Taught his entire life in Madīnah — rarely left the city. Wrote al-Muwaṭṭaʾ, one of the earliest hadith codices. The caliphs respected him so much that they came to him — he did not stand for them.

Methodology: Heavily focused on the practice of the people of Madīnah (ʿamal Ahl al-Madīnah) — he saw their consensus as living evidence of the Sunnah. Plus Qurʾān, Sunnah, ṣaḥābah-fatwās, qiyās, and maṣlaḥah (public interest).

Key students: ash-Shāfiʿī was his student. Ibn al-Qāsim (codifier of the school via the Mudawwanah).

Shafi

Imām Muḥammad ibn Idrīs ash-Shāfiʿī

مُحَمَّدُ بْنُ إِدْرِيسَ الشَّافِعِيُّ

767 CE / 150 AH (Gaza) — 820 CE / 204 AH (Cairo)

Today: Today dominant in: Indonesia, Malaysia, the Philippines, southern Egypt, East Africa, Jordan, Yemen, Kurdistan

Studied with Mālik in Madīnah and with Shaybānī (Hanafi) in Iraq. Wrote ar-Risālah — the first systematic work on uṣūl al-fiqh (legal methodology). Eventually moved to Egypt where his "new" school (al-jadīd) emerged, distinct from his earlier (al-qadīm) in Iraq.

Methodology: First to codify the hierarchy: (1) Qurʾān, (2) Sunnah (single-chain ahādīth aḥād counts), (3) ijmāʿ, (4) qiyās. Stricter on hadith isnād than Mālik or Abū Ḥanīfah.

Key students: al-Buwayṭī, al-Muzanī, ar-Rabīʿ. Imām Aḥmad was also his student before founding his own school.

Hanbali

Imām Aḥmad ibn Ḥanbal

أَحْمَدُ بْنُ حَنْبَلٍ

780 CE / 164 AH (Baghdād) — 855 CE / 241 AH (Baghdād)

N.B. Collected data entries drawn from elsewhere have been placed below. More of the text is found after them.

Surrogate-model predictions for known or invented materials (not simulated directly).

Calculations on Bi9In5Ba3 in Imma with ML-r2SCAN yield a predicted energy gap of 0.00 eV.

Task: estimate the ML-r²SCAN result for RbGa4Ge [Pmn21].
Answer: Im ε_inter at ħω = 3 eV 19

Q: What does ML-r²SCAN give for CuZnO2 [Cmme]?
A: The estimated logarithmic volume derivative of the minimum direct bandgap is 0.5 eV.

Estimates, from a fitted model

Columns: ML-estimated total thermal conductivity [W/(m K)]; ML-estimated formation enthalpy [eV/atom]; ML-estimated elastic modulus [gigapascals]; ML-estimated average volume per atom [Å³]
GaGeTe₃: 1.04, -0.27, 41.0, 29.8
AgFeSeO (P4/nmm): 2.73, -0.68, 48.0, 18.42
GdLu₂Br₀.₇F₀.₃O₄: 2.33, -3.70, 136, 15.62
BaSc2Se4: 1.54, -2.07, 78, 25.7
Ca2Mg(BiO3)2: 1.71, -2.31, 103, 14.78
Ca₃Zn₃Ge₃P₈: 2.98, -0.61, 97, 20.7
ZnAgAs: 1.57, -0.13, 77, 18.55
AlS (aluminum monosulfide): 11.6, -1.22, 53, 20.9
MgSiN₂Na₀.₀₀₂Yb₀.₀₁₈O₀.₀₃: 18.7, -1.42, 269, 10.74
Sr4GdNd3O10: 1.15, -3.44, 139, 16.33
LaSeSO: 2.24, -2.20, 69, 21.6
Ge₃NiSr₄: 1.50, -0.64, 64, 28.0
LiClO₃ (lithium chlorate): 1.71, -0.78, 38.6, 12.67
BaSnTe₃ (P6₃cm): 0.429, -0.94, 31.0, 36.8
K7Co4Te8: 1.19, -0.75, 22.3, 33.8
Zn₂SnS₄: 2.23, -0.79, 59, 22.3
LiSeH: 3.58, -0.73, 21.3, 17.91
Li₂SmScCl₈: 1.06, -2.37, 31.0, 23.6
TlDySe₂: 1.07, -1.51, 60, 28.5
Ca₀.₉₆Mg₀.₀₄RuO₃: 4.50, -2.08, 181, 11.24
ZrH₄: 14.0, -0.33, 126, 7.82
CuLiSe: 2.00, -0.80, 75, 16.35
Na3Tl5B2Se9: 0.375, -0.52, 21.0, 26.4
Zn₆Cd₂Ga₆Se₁₇: 2.39, -0.78, 63, 24.1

Machine-learning estimates:

* Ge4H6RuO5 (Pna21): ML-r²SCAN+U+rVV10 hole mass 4.8 m_e
* ZrAs2O7 (zirconium pyroarsenate) (C2/c): ML-r²SCAN mean electron effective mass 0.84 m_e
* La5Si3 contact to 4H-SiC(0001): ML-r²SCAN interface energy 1.51 J/m²
* AgSbSe3 (Pbca): ML-r²SCAN+rVV10 formation energy -0.12 eV/atom
* Zn3HgGe2Te7 (P-1): ML-HSE electronic permittivity 8.9
* La6Pd13Zn4 (Im-3m), neutral Zn vacancy (V_Zn), Zn-rich: ML-r²SCAN formation energy 1.62 eV
* Sr3Ca3Zn4Cu8 (P-4m2), (112) surface: ML-r²SCAN work function 2.95 eV
* Hf6Cu7Zn16 (Fm-3m): ML-r²SCAN formation energy -0.23 eV/atom
* K2Pt3S4 (P1), evaluated at temperature T = 300 K: ML-r²SCAN+rVV10 isotopically pure lattice thermal conductivity 1.61 W/(m K)
* Th2SbS6 (C2/m): ML-r²SCAN+rVV10 shear modulus 17.4 GPa
* Ca2MnFeF8 (P3112): ML-r²SCAN+U and HSE06 electronic permittivity 2.18
* C16H12Ca2 (P21/c): ML-r²SCAN+rVV10 hole mass 3.5 m_e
## Ca₂ZnN₂(001) on a ZnGeAs₂(110) substrate
ML-r2SCAN+rVV10 with HSE06 band edges results
valence offset (film less substrate): 0.16 eV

Today: Today dominant in: Saudi Arabia, Qatar, parts of Syria, parts of Iraq, parts of the Palestinian territories

First and foremost a hadith master — his Musnad contains around 30,000 ahādīth. Spent 30 months in the Miḥnah inquisition prison for refusing to accept the Muʿtazilī doctrine ("the Qurʾān is created"). Despite torture, he stood by the Sunnah. He became the "Imām of Ahl as-Sunnah" for many because of it.

Methodology: Heavy reliance on Qurʾān + Sunnah, including weak ahādīth above qiyās. Less qiyās than other schools. Considers ṣaḥābah fatwās binding when no direct evidence is available.

Key students: His son ʿAbdullāh, al-Marwazī, al-Khallāl. Later giants of the school: Ibn Qudāmah (al-Mughnī), Ibn Taymiyyah, Ibn al-Qayyim.

Which one suits you?

Follow your local mosque — or not?

For most Muslims: follow the fatwās of trusted scholars in your area. For systematic depth: committing to a single madhab prevents cherry-picking.